* TASK
List, in order of appearance, the four different expressions written with a capital O and parentheses in the text below on the recursive Fibonacci algorithm, giving each expression in full.

For calculating a Fibonacci sequence element k with the recursive algorithm, the recursion tree has k levels (to see why, consider that fib(k) calls fib(k-1), which calls fib(k-2), and so on). It follows that height of the tree is k. To estimate a lower-bound on the width and number of nodes in the recursion tree, consider that since fib(k) also calls fib(k-2), therefore there is a perfect binary tree of height k/2 as part of the recursion tree. If extracted, that perfect subtree would have 2k/2 leaf nodes. So the width of the recursion tree is at least O(2^{k/2}) or, equivalently, 2^O(k).
The crucial difference is that:
for divide-and-conquer algorithms, the input size is the width of the binary tree.
for the Fibonnaci algorithm, the input size is it the height of the tree.
Therefore the number of nodes in the tree is O(n) in the first case, but 2^O(n) in the second. The Fibonacci tree is much larger compared to the input size.
You mention Master theorem; however, the theorem cannot be applied to analyze the complexity of Fibonacci because it only applies to algorithms where the input is actually divided at each level of recursion. Fibonacci does not divide the input; in fact, the functions at level i produce almost twice as much input for the next level i+1.
To address the core of the question, that is "why Fibonacci and not Mergesort", you should focus on this crucial difference:
The tree you get from Mergesort has N elements for each level, and there are log(n) levels.
The tree you get from Fibonacci has N levels because of the presence of F(n-1) in the formula for F(N), and the number of elements for each level can vary greatly: it can be very low (near the root, or near the lowest leaves) or very high. This, of course, is because of repeated computation of the same values.
To see what I mean by "repeated computation", look at the tree for the computation of F(6):
Fibonacci tree picture from: http://composingprograms.com/pages/28-efficiency.html
How many times do you see F(3) being computed?
Consider the following implementation
int fib(int n)
{
if(n < 2)
return n;
return fib(n-1) + fib(n-2)
}
Let's denote T(n) the number of operations that fib performs to calculate fib(n). Because fib(n) is calling fib(n-1) and fib(n-2), it means that T(n) is at least T(n-1) + T(n-2). This in turn means that T(n) > fib(n). There is a direct formula of fib(n) which is some constant to the power of n. Therefore T(n) is at least exponential. QED.

* RECORD EXCERPTS
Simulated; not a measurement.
{"formula": "Hf4Ga2CN", "space_group": "P-3m1", "property": "relaxed structure and formation energy", "method": {"name": "r²SCAN", "program": "dft", "known_error": "On alloys and other crystals with few anions or none in our tests, it missed measured formation enthalpies by 0.05 eV per atom and volumes by 1.5% on average. Its competing phases and elements may have used any of our builds. Put on one zero, their energies agreed within 0.13 meV per atom in nine of ten, but about one magnetic run in fifty ended in another state."}, "notes": ["A learned potential took the relaxation's first steps, and DFT finished it. No distortion of lower symmetry was looked for, except any that an order of spins or orbitals brings, so the crystal may be unstable against one.", "The values with spin–orbit coupling rest on a further run, with no atom moved. All the others leave it out.", "The hull is built from a list of measured and predicted phases of these elements, in the same method. Most of those were relaxed by a learned potential and then loosely by DFT, which in a few left the potential's cell as it was.", "In our tests the cohesive energies of 22 transition metals missed by 0.4 eV per atom on average, and a compound carries its elements' errors in proportion.", "The states at the Fermi level are averaged over about 0.1 eV.", "A label such as Hf1 counts that element's sites, in the structure's order.", "Our list of phases has no other structure of this formula, so none was compared."], "structure": {"cell": {"a": 3.251, "c": 13.799}, "sites": [["Hf", "2d", "1/3", "2/3", 0.0908], ["Hf", "2d", "1/3", "2/3", 0.4105], ["Ga", "2d", "1/3", "2/3", 0.7482], ["C", "1a", 0, 0, 0], ["N", "1b", 0, 0, 0.5]], "relaxed_in": "r²SCAN", "before_relaxation": {"source": "a calculated one from the Open Quantum Materials Database", "space_group": "P-3m1", "cell": {"a": 3.256, "c": 13.888}, "sites": [["Hf", "2d", "1/3", "2/3", 0.0902], ["Hf", "2d", "1/3", "2/3", 0.4109], ["Ga", "2d", "1/3", "2/3", 0.7484], ["C", "1a", 0, 0, 0], ["N", "1b", 0, 0, 0.5]]}}, "values": {"formation_energy_eV_per_atom": -1.03, "energy_above_hull_meV_per_atom": 56, "cohesive_energy_eV_per_atom": 6.47, "band_gap_eV": 0.0, "states_at_fermi_level_per_eV_per_atom": 0.33, "unenhanced_sommerfeld_coefficient_mJ_per_K2_per_mol_of_atoms": 0.78, "density_g_per_cm3": 11.56, "volume_Å3_per_atom": 15.79, "magnetic_order": "none", "formation_energy_with_spin_orbit_eV_per_atom": -1.031, "band_gap_with_spin_orbit_eV": 0.0, "states_at_fermi_level_with_spin_orbit_per_eV_per_atom": 0.33, "dimensions_of_bonding": 3, "is_polar": false, "nearest_neighbours_Å": {"Hf–N": 2.25, "Hf–C": 2.26, "Hf–Ga": 2.88}, "neighbours": {"Hf1": "3 C at 2.26 Å, 3 Ga at 2.91 Å and 9 Hf (3 at 3.13 and 6 at 3.25 Å)", "Hf2": "3 N at 2.25 Å, 3 Ga at 2.88 Å and 9 Hf (3 at 3.10 and 6 at 3.25 Å)", "Ga": "6 Hf (3 at 2.88 and 3 at 2.91 Å) and 6 Ga at 3.25 Å [anticuboctahedron]", "C": "6 Hf at 2.26 Å [CHf₆ octahedron]", "N": "6 Hf at 2.25 Å [NHf₆ octahedron]"}, "lowest_mixture_of_other_formulas": [{"formula": "HfGa", "space_group": "I4_1/amd", "share_of_atoms": 0.5, "formation_energy_eV_per_atom": -0.604, "structure_is_by_analogy": true}, {"formula": "Hf2CN", "space_group": "I4_1/amd", "share_of_atoms": 0.5, "formation_energy_eV_per_atom": -1.568, "structure_is_from": "our own calculations"}], "energy_above_that_mixture_meV_per_atom": 56}, "notes_on_the_results": {"notes": ["Through its 3 C, Hf1 shares edges with 3 Hf, and corners with 9 Hf (Hf–C–Hf 92 to 180°). Through its 3 N, Hf2 shares edges with 3 Hf, and corners with 9 Hf (Hf–N–Hf 93 to 180°). That count leaves out Ga.", "The formation energy is relative to hcp Hf, α-Ga, graphite and N₂ molecules.", "The HfGa in the mixture lies 29 meV per atom below a measured form, which is in space group Pbcm (COD 1522450).", "No lower state came from starting with parallel spins."]}, "run_times": {"relaxation_and_ground_state": ["The learned potential PET-MAD, first guess at the structure, which DFT may not use (8 atoms): 16 s on 4 vCPUs (AMD EPYC).", "r²SCAN single point, 5 runs (8 atoms): from 11 s (98 k-points, spin-polarised) to 24 s (900 k-points) on 4 vCPUs (AMD EPYC), summing to 76 s.", "r²SCAN relaxation, 2 runs (8 atoms, 4 steps): 6 s (432 k-points) and 14 s (900 k-points) on 16 vCPUs (AMD EPYC).", "r²SCAN single point with band energies (8 atoms, 432 k-points, bands at 221 k-points): 10 s on 16 vCPUs (AMD EPYC).", "r²SCAN single point with density of states (8 atoms, 225 k-points, 1,800-point k-mesh for the density of states): 23 s on 4 vCPUs (AMD EPYC).", "r²SCAN+SOC single point with density of states (8 atoms, 225 k-points, 1,800-point k-mesh for the density of states): 23 s on 16 vCPUs (AMD EPYC).", "Together these used 22 vCPU-minutes."]}}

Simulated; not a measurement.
{"formula": "Na4Np3VS8", "space_group": "R-3m", "property": "magnetic ground state among collinear orders", "method": {"name": "r²SCAN", "program": "dft", "known_error": "On compounds of Ce, Yb and the actinides in our tests, it told rightly whether a magnet has a net moment or is an antiferromagnet in 29 of 41, and gave moments to 30 of 43 that have no magnetic order."}, "notes": ["The moments are spins alone, and a site's is that within a sphere whose radius is about 0.4 of its atom's shortest bond.", "A label such as S1 counts that element's sites, in the structure's order.", "The values with spin–orbit coupling rest on a further run, with no atom moved and the spins started along c. All the others leave it out. A small change in an actinide's spin doesn't show that the coupling matters little.", "The polarisation is averaged over about 0.1 eV.", "A partly filled 5f shell has several states in r²SCAN, and a calculation can end in one that is up to 0.1 eV per atom above the lowest, with another gap and another ranking of the magnetic orders.", "The moments on neptunium are the spins alone, without the orbital moment, which opposes the spin and is usually as large or larger. The real moments on neptunium, and their order, may be quite different, or they may vanish.", "The fillings of the 5f orbitals in these states weren't compared, so some of the difference between them may not be a coupling of the spins.", "In our tests r²SCAN made most magnetic metals' net moments too large, a few by over half. A weak moment can be several times too large, and even a large one may not be real.", "Without a U, r²SCAN can turn an insulating sulfide or selenide with moments into a metal, as r²SCAN did GaV₄S₈ in our tests, though most such metals had no gap in HSE06 either."], "caution": "Some of these results are doubtful; see the notes after them.", "values": {"magnetic_order": "ferrimagnetic", "kind_of_order_is_decided_in_this_method": false, "net_moment_μB_per_formula_unit": 8.0, "magnetisation_T": 0.26, "site_moments_μB": {"Np": 3.39, "V": -2.45, "S1": -0.05, "S2": -0.04}, "spin_polarisation_at_fermi_level_percent": 99, "whole_band_gap_of_the_insulating_spin_eV": 1.8, "with_spin_orbit": {"sizes_of_spin_moments_μB": {"Np": 3.23, "V": 2.45}, "net_spin_moment_μB_per_formula_unit": 7.61}, "without_it_on_the_same_k_points": {"sizes_of_spin_moments_μB": {"Np": 3.38, "V": 2.45}, "net_spin_moment_μB_per_formula_unit": 8.0}, "list_of_orders": [{"order": "spins opposed in none of the Np–Np pairs at 3.95 Å, all of the Np–V pairs at 3.95 Å, none of the Np–Np pairs at 6.84 Å and all at 7.03 Å", "energy_meV_per_magnetic_atom": -102}, {"order": "the ground state's order (spins opposed in none of the Np–Np pairs at 3.95 Å, all of the Np–V pairs at 3.95 Å, none of the Np–Np pairs at 6.84 Å and none at 7.03 Å)", "energy_meV_per_magnetic_atom": -102}, {"order": "spins opposed in 2/3 of the Np–Np pairs at 3.95 Å, 1/3 of the Np–V pairs at 3.95 Å, 2/3 of the Np–Np pairs at 6.84 Å and 2/3 at 7.03 Å", "energy_meV_per_magnetic_atom": -81}, {"order": "parallel spins", "energy_meV_per_magnetic_atom": 0}]}, "structure": {"cell": {"a": 7.895, "c": 19.971}, "sites": [["Na", "3a", 0, 0, 0], ["Na", "9e", 0.5, 0, 0], ["Np", "9d", 0.5, 0, 0.5], ["V", "3b", 0, 0, 0.5], ["S", "6c", 0, 0, 0.2453], ["S", "18h", 0.1607, 0.8393, 0.5751]], "relaxed_in": "r²SCAN", "starting_structure": "a calculated one from the Alexandria database"}, "ground_state": {"method": "r²SCAN", "program": "dft", "energy_above_hull_meV_per_atom": 20}, "notes_on_the_results": {"notes": ["By their coarse meshes of k-points, the list's energies can be several meV off.", "The magnetic order is undecided, since the lowest states are too close to rank with confidence. One of them has opposed spins and no net moment, and the values are for another. Spins are opposed in all of the Np–V pairs at 3.95 Å.", "No state is clearly lower than this one, of those found from seven collinear starts. The list's distances and energies, per Np or V atom, are from rougher runs with fewer k-points, on the structure relaxed from parallel spins. With the two compared states relaxed and with the full k-points, this state lies 101 meV per Np or V atom below parallel spins. The list leaves out further states, from −73 up.", "The ground state's Fermi level lies about 0.3 eV below a gap of about 0.5 eV, with 1 hole between them for every 16 atoms. It is a half-metal, with its gap in the minority spin. r²SCAN puts the filled 5f levels of neptunium too high and the empty ones too low, which can close a gap, and then makes its magnetic order and spin polarisation unreliable."]}}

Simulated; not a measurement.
{"fragment": "RuO(cymene)", "formula": "RuC10H14O", "abbreviations": {"cymene": "p-cymene, C10H14"}, "face": "Ru(0001)", "about": "Part of a network of reactions for the thermal atomic layer deposition of Ru on itself. The slab was cut from the crystal at rev-vdW-DF2's lattice (a = 2.711, c = 4.276 Å), and is 6.4 Å thick, with its lowest 50% of atoms held. In rev-vdW-DF2's tests of this slab with Cl, CO and an adatom, a finer k-mesh than the energies' moved an energy of adsorption by up to 0.01 eV (0.5%), a wider cell (where the site was the same) by 0.01 eV (0.6%), and more held layers by 0.07 eV (3.3%), where the percentages are of those energies' mean size.", "method": "Plane-wave PAW DFT. rev-vdW-DF2 made the structures and vibrations, from starts that learned potentials proposed, and r²SCAN+rVV10, optB88-vdW and RPBE are single points on those structures. optB88-vdW is close kin to rev-vdW-DF2, so their agreement shows little, and RPBE has no dispersion, so it binds large fragments too weakly. A star marks what is adsorbed. Each fragment is alone in its cell on a clean face, where a film that grows is crowded and rough. Energies are electronic, with no zero-point energy unless they say so. The slab is Ru100, with its lowest 50 atoms held, in a cell of 1.59 nm² by 25 Å, with a dipole correction. Its k-mesh is 2×2 shifted for structures and 3×3 shifted for energies, which are extrapolated from a Gaussian smearing of 0.2 eV. Each energy had a search for lower electronic states. rev-vdW-DF2's also tested for a magnet, and the other methods have spin only where it found one. Free molecules and solids were relaxed in rev-vdW-DF2 too, in cells and meshes of their own, and each method has one cutoff for them and the slab. Atoms count as bonded within 1.22 times the sum of their covalent radii plus 0.1 Å, and hollows of different stacking aren't told apart.", "search": "The learned potential PET-MAD relaxed 64 starts, which were made by docking it at random sites. It then tried 32 changes to the lowest. Another learned potential relaxed 96 more starts. DFT relaxed 4 of the proposed structures.", "known_errors": ["Against 9 binding energies of H, O and small molecules on Ru, Rh and Ir, derived from measurements, the mean absolute error was 0.33 eV (29% of the mean size) in rev-vdW-DF2, 0.49 (43%) in r²SCAN+rVV10, 0.33 (29%) in optB88-vdW and 0.29 (25%) in RPBE. In rev-vdW-DF2, all of them were too strong. RPBE's error is mostly that of NH₃ and two alkanes, which it binds too weakly or not at all. In rev-vdW-DF2, 7 differences between them of over 0.2 eV (0.61 on average) were 25% off, and 100% had the right sign. So rev-vdW-DF2 missed our pass mark (0.2 eV and 25%, with differences under 50% off and 85% right in sign). Trends between faces are barely tested. No measured case had a halogen, a precursor or a large ligand, or was on Mo or a compound.", "In all 26 whole reactions that were checked against tabulated enthalpies (of metal halides, carbonyls and RuO₄), all four methods put the way from the gaseous precursor to the film too far uphill, by a mean 1.6 to 1.9 eV a molecule (47% to 57% of the mean size). Their spread doesn't show this error, and how it's shared among the steps is unknown.", "A random 75 early fragments were searched again, about three times as hard and from another seed. In rev-vdW-DF2 that found a state over 0.1 eV lower (3% of a mean formation energy) in 6 of them, by at most 0.8 eV. The larger ones among them had had about 50 to 65 starts on PET-MAD, where later ones have 112."], "first_starts_that_became_something_else_on_PET-MAD": {"Ru(cyclo[C(CH(CH3)2)CHCHC(CH3)CHOCH])*": 2, "Ru(cyclo[C(CH(CH3)2)C(CH3)CH(CH)CH(CH)])* + O*": 1, "Ru(cyclo[C(CH(CH3)2)CHCHC(CH3)CHCHO])*": 1}, "formation_energy_eV": {"reaction": "Ru(solid) + 10 CH4(g) + H2O(g) → RuO(cymene)* + 14 H2(g)", "rev-vdW-DF2": 7.42, "r²SCAN+rVV10": 8.24, "optB88-vdW": 7.22, "RPBE": 10.71, "range": "3.49 eV, 42% of their mean size (1.02 eV without RPBE)", "signs": "agree"}, "in_rev-vdW-DF2": {"bonded": "Ru to 3 Ru; O to 3 Ru", "bonds_to_the_slab_Å": {"Ru1–Ru(s)": [2.62, 2.77, 2.77], "O26–Ru(s)": [2.03, 2.03, 2.08]}, "own_bonds_Å": {"Ru1–C6": 2.25, "C2–C6": 1.5, "Ru1–C7": 2.2, "C6–C7": 1.43, "Ru1–C9": 2.21, "C7–C9": 1.42, "Ru1–C11": 2.24, "C9–C11": 1.43, "C11–C12": 1.51, "C12–C14": 1.52, "C12–C18": 1.54, "Ru1–C22": 2.22, "C11–C22": 1.43, "Ru1–C24": 2.24, "C6–C24": 1.42, "C22–C24": 1.43, "Ru1–O26": 2.03}, "bader_charge_e": -0.38, "bader_charges_e": {"Ru1": 0.55, "C2": 0.04, "C6": -0.04, "C7": -0.09, "C9": -0.1, "C11": -0.05, "C12": 0.07, "C14": 0.01, "C18": 0.03, "C22": -0.09, "C24": -0.08, "O26": -0.93}, "work_function_eV": {"clean": 5.29, "with_it": 4.2}, "d_band_centre_of_the_bonded_atoms_when_clean_eV": -1.46, "largest_move_of_a_slab_atom_Å": 0.12, "wavenumbers_cm-1": "33 36 51 58 79 99 119 134 154 182 198 220 249 281 300 331 349 362 365 397 423 425 435 483 495 544 613 643 676 791 830 859 874 901 906 914 945 969 986 1013 1038 1073 1103 1119 1139 1185 1196 1260 1264 1298 1340 1352 1365 1367 1371 1422 1428 1430 1433 1446 1449 1458 1467 1504 2759 2915 2932 2935 2977 2994 3001 3005 3015 3024 3052 3068 3076 3105", "poses_and_their_eV_above_it_on_the_structures_mesh": [["Ru to 3 Ru; O to 3 Ru", 0.0], ["Ru to 3 Ru; O to 2 Ru", 0.11], ["Ru to 3 Ru; O to 3 Ru", 0.13]], "structure_Å": "Ru1 0.00 0.00 2.25; C2 2.89 -0.24 4.06; H3 3.25 -0.62 5.03; H4 3.16 0.82 3.98; H5 3.42 -0.79 3.27; C6 1.41 -0.44 3.96; C7 0.86 -1.65 3.42; H8 1.54 -2.42 3.04; C9 -0.54 -1.85 3.33; H10 -0.92 -2.77 2.88; C11 -1.47 -0.83 3.73; C12 -2.95 -1.08 3.58; H13 -3.08 -1.53 2.56; C14 -3.81 0.17 3.64; H15 -3.80 0.62 4.65; H16 -4.85 -0.07 3.40; H17 -3.47 0.94 2.92; C18 -3.42 -2.14 4.59; H19 -4.48 -2.38 4.41; H20 -3.32 -1.76 5.62; H21 -2.84 -3.07 4.51; C22 -0.92 0.38 4.23; H23 -1.59 1.21 4.47; C24 0.49 0.56 4.36; H25 0.87 1.53 4.69; O26 0.00 1.79 1.28; Ru(s) -0.01 -1.36 0.01; Ru(s) -1.42 0.97 0.08; Ru(s) 1.42 0.97 0.09; Ru(s) -0.01 3.46 0.06"}, "run_times": ["a search for a fragment's poses with the learned potential PET-MAD (126 atoms): 431 s on 16 vCPUs (AMD EPYC).", "relaxations with a learned potential, and not DFT (126 atoms): 25 s on one shared H100.", "rev-vdW-DF2 relaxation of a slab, 5 runs (100 to 126 atoms): 82 to 861 s each on 16 vCPUs (AMD EPYC).", "rev-vdW-DF2 single point on a slab, with a search for lower electronic states, 3 runs (100 to 126 atoms): 47 to 779 s each on 16 vCPUs (AMD EPYC).", "r²SCAN+rVV10 single point on a slab, with a search for lower electronic states, 2 runs (100 to 126 atoms): 266 to 345 s each on 16 vCPUs (AMD EPYC).", "optB88-vdW single point on a slab, with a search for lower electronic states, 2 runs (100 to 126 atoms): 78 to 118 s each on 16 vCPUs (AMD EPYC).", "RPBE single point on a slab, with a search for lower electronic states, 2 runs (100 to 126 atoms): 54 to 85 s each on 16 vCPUs (AMD EPYC).", "rev-vdW-DF2 force constants of an adsorbate by finite differences in the DFT code, 5 runs (126 atoms): 938 to 1,461 s each on 16 vCPUs (AMD EPYC)."]}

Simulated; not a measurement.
{"formula": "RbAgZn2Cl6", "space_group": "C2/c", "property": "orbital make-up of the electronic states", "method": {"name": "r²SCAN+rVV10, with Löwdin's projections of the states", "program": "our DFT code", "known_error": "In our tests on 61 crystals, our DFT code and VASP agreed within 0.05 eV on a centre and 1 point on a share nine times in ten, but another choice of orbitals often changes a share by 10 to 60% of itself, and typically moves a centre by 0.1 eV, or by 0.3 for an early metal's d and 0.7 for a metal's p."}, "notes": ["Our DFT code projects the states on free atoms' orbitals, made orthogonal by Löwdin's method, and our own script averages over energy, so counts and shares are approximate.", "A shell's centre is the mean energy of the middle 80% of its filled states, over all its element's atoms, and its marks are the means around their 10% and 90% points. Its count includes its share of the bonds, so a formally empty shell has one too.", "In our tests against measurement (in arXiv:1505.05245 and arXiv:2007.11150), r²SCAN put the d states of Zn and Cd 1.6 to 3.2 eV too high.", "Energies are from the valence-band top, and states are counted down to −12 eV, or −17 for Rb 4p, Zn 3d and Cl 3p. A shell may have gaps between its marks, so its centre is a mean and needn't be a level. Weight in a distant band can pull a mark far out, and the centre too.", "The shares of the highest filled and the lowest empty state are means over any states that are degenerate with them. Those within 0.3 eV can differ, since a flatter band nearby can outweigh that state.", "These states are calculated without spin–orbit coupling, which would split Rb 4p.", "The remaining notes are on the crystal's structure and ground state.", "r²SCAN+rVV10 puts Cu's and Ag's filled d levels too high, so such a compound's gap is typically 1 to 2 eV too narrow, and can close."], "caution": "Some of these results are doubtful; see the notes after them.", "structure": {"cell": {"a": 12.86, "b": 14.241, "c": 6.151, "beta": 97.16}, "sites": [["Rb", "4e", 0, 0.1073, 0.25], ["Ag", "4e", 0, 0.6904, 0.25], ["Zn", "8f", 0.1982, 0.4213, 0.237], ["Cl", "8f", 0.118, 0.2917, 0.0938], ["Cl", "8f", 0.1296, 0.0921, 0.7433], ["Cl", "8f", 0.1412, 0.4381, 0.5786]], "relaxed_in": "r²SCAN+rVV10", "starting_structure": "a calculated one from the Alexandria database"}, "values": {"filled_shells": {"Rb 4p": {"electrons_per_atom": 6.0, "centre_eV": -9.21, "lower_mark_eV": -9.3, "upper_mark_eV": -9.1}, "Ag 4d": {"electrons_per_atom": 9.9, "centre_eV": -1.66, "lower_mark_eV": -3.2, "upper_mark_eV": -0.4}, "Zn 3d": {"electrons_per_atom": 10.0, "centre_eV": -5.77, "lower_mark_eV": -6.1, "upper_mark_eV": -4.3}, "Cl 3p": {"electrons_per_atom": 5.7, "centre_eV": -2.3, "lower_mark_eV": -4.7, "upper_mark_eV": -1.0}}, "shares_within_0.3_eV_of_the_valence_band_top_percent": {"Ag 4d": 49, "Cl 3p": 43, "Zn 3d": 1, "the rest": 7}, "shares_within_0.3_eV_of_the_conduction_band_bottom_percent": {"Cl 3p": 10, "Ag 4d": 2, "the rest": 88}, "shares_of_the_highest_filled_state_percent": {"Ag 4d": 49, "Cl 3p": 44, "Zn 3d": 1, "the rest": 6}, "shares_of_the_lowest_empty_state_percent": {"Cl 3p": 8, "Ag 4d": 2, "the rest": 90}}, "ground_state": {"method": "r²SCAN+rVV10", "program": "our DFT code", "energy_above_hull_meV_per_atom": 42, "magnetic_order": "none"}, "notes_on_the_results": {"notes": ["The highest energy at which Rb 4p holds most of the states is −9.14 eV, and the next band begins 2.95 eV above that.", "The rest of the states lies in shells that aren't named, such as most elements' outer s, or in no orbital, as between the atoms. At the conduction-band bottom it is so large that the named shells are a poor description. Most metals' empty p shells aren't projected on, so their neighbours' counts and shares take in part of that weight."]}, "run_times": {"this_property": ["Our DFT code, r²SCAN+rVV10 single point with density of states (20 atoms, 36 k-points, 324-point k-mesh for the density of states): 79 s on 16 vCPUs (Intel Xeon)."]}}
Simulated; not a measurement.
{"formula": "BaSbO2F", "space_group": "Cmcm", "property": "point defect", "of": {"defect": "F vacancy"}, "method": {"name": "DD-RSH-CAM supercell at one k-point, with the atoms held where r²SCAN left them after a search in PBEsol, and corrected for its size", "program": "VASP 6.6.1, with our DFT code for the band gap and the permittivities, and pydefect 0.10.1 for the correction", "known_error": "Seven anion vacancies' levels were 0.2 eV from measured ones on average."}, "notes": ["Charges from +1 to −1 were calculated, in a supercell of 60 atoms whose images lie 10.7 Å apart. There, at one mean-value k-point, away from Γ, VASP relaxed seven defect structures with PBEsol, and then, with r²SCAN, the best at each charge that the defect held. A relaxation stops, often at its first step in the second functional, once it is predicted to gain under 4 meV more in the first or 8 meV in the second, and that gain is counted. One that runs out of steps may have up to 50 meV left. The size correction (after Kumagai and Oba) uses a static permittivity taken as 13 to 200 by axis. In our DFT code's perturbation theory with r²SCAN a polar vibration is too near zero in frequency to fix the permittivity, and that vibration is taken as real and very soft.", "VASP then ran DD-RSH-CAM on three of the defect's structures and on the perfect cell, with the atoms held. Those are the states that were stable in r²SCAN or might become so, and the hybrid hasn't tested any other charge. The valence-band top is the perfect cell's highest level, moved by r²SCAN's step from its k-point to the true top, and the gap of 5.3 eV is DD-RSH-CAM's by our DFT code. These values leave out spin–orbit coupling, which hardly changes the ground state's gap. DD-RSH-CAM's share of exact exchange falls from 100% at short range to 29% at long range, which is the inverse of the crystal's electronic permittivity, and is half way between at 0.4 Å.", "In our tests on nine oxides of Zn, Cd or main-group metals, DD-RSH-CAM's gap was always wider than the measured one, by 0.7 eV on average. So this gap may be too wide, and levels may lie nearer one edge or both than is given.", "The remaining notes are on the crystal's structure and ground state.", "The gap in r²SCAN is typically 20 to 30% too narrow, by our tests."], "caution": "Some of these results are doubtful; see the notes after them.", "structure": {"cell": {"a": 5.56, "b": 12.583, "c": 5.328}, "sites": [["Ba", "4c", 0, 0.1456, 0.25], ["Sb", "4c", 0, 0.4282, 0.25], ["O", "8e", 0.2735, 0, 0], ["F", "4c", 0, 0.7573, 0.25]], "relaxed_in": "r²SCAN", "starting_structure": "a calculated one from the Open Quantum Materials Database"}, "values": {"host_band_gap_eV": 5.34, "stable_charges": [1, 0, -1], "transition_levels": [{"charges": "+1/0", "above_valence_band_eV": 3.98, "below_conduction_band_eV": 1.36}, {"charges": "0/-1", "above_valence_band_eV": 4.81, "below_conduction_band_eV": 0.53}]}, "ground_state": {"method": "r²SCAN", "program": "our DFT code", "energy_above_hull_meV_per_atom": 86, "magnetic_order": "none"}, "notes_on_the_results": {"notes": ["As the Fermi level rises through the gap, the defect's charge goes from +1 to 0, then −1. (+1/0) lies 3.98 eV above the valence-band top and 1.36 eV below the conduction-band bottom. (0/−1) lies 4.81 eV above the valence-band top and 0.53 eV below the conduction-band bottom.", "Counting from the valence-band top, the study from r²SCAN's energies, in HSE06's gap of 4.0 eV, has (+1/0) at 2.89 eV; (0/−1) at 3.54 eV. That puts (+1/0) 1.12 eV and (0/−1) 0.47 eV below HSE06's conduction-band bottom. Not all of that study's levels are settled.", "At a charge of +1, its 4 nearest Ba (at first 2.93 to 3.12 Å away) move about 0.2 Å outwards, and its 4 nearest Sb (at first 3.51 to 3.54 Å away) move about 0.05 Å inwards. At a charge of 0, with one unpaired electron and 54% of the atoms' spin on four Ba and two Sb, its 4 nearest Ba (at first 2.93 to 3.12 Å away) move about 0.15 Å outwards, and its 4 nearest Sb (at first 3.51 to 3.54 Å away) move about 0.1 Å inwards. At a charge of −1, its 4 nearest Ba (at first 2.93 to 3.12 Å away) move about 0.1 Å outwards, and its 4 nearest Sb (at first 3.51 to 3.54 Å away) move about 0.1 Å inwards."]}, "run_times": {"this_property": ["Our DFT code, r²SCAN DFPT permittivity and Born charges with their ground state (10 atoms, 48 k-points, further k-points of its own for the field's response): 11 s on 16 vCPUs (AMD EPYC).", "Our DFT code, RPA@r²SCAN dielectric matrix at one q-point with its ground state (10 atoms, 4 k-points, 778 empty bands, 150 eV screening cutoff): 18 s on 16 vCPUs (Intel Xeon).", "Our DFT code, DD-RSH-CAM single point (10 atoms, 36 k-points): 39 s on 16 vCPUs (Intel Xeon).", "Our DFT code, DD-RSH-CAM's screened stand-in single point with band energies (10 atoms, 36 k-points, bands at 2 k-points): 62 s on 16 vCPUs (Intel Xeon).", "Our DFT code, r²SCAN single point (10 atoms, 48 k-points): 17 s on 4 vCPUs (Intel Xeon).", "Our DFT code, HSE06 single point with band energies (10 atoms, 36 k-points, bands at 2 k-points): 81 s on 16 vCPUs (Intel Xeon).", "Our DFT code, r²SCAN single point with band energies (10 atoms, 162 k-points, bands at 4 k-points): 19 s on 4 vCPUs (Intel Xeon).", "Our DFT code, r²SCAN DFPT Γ-point phonons, permittivity and Born charges with their ground state (10 atoms, 48 k-points, further k-points of its own for the field's response): 20 s on 16 vCPUs (Intel Xeon).", "pydefect, finite-size charge corrections, 8 runs: 2 to 3 s each on 4 vCPUs, summing to 22 s.", "Its runs, timed or not, include those on the perfect crystal, and the semilocal search for the defect's structures."]}}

* WRITTEN REPLY
O(2^{k/2})
2^O(k)
O(n)
2^O(n)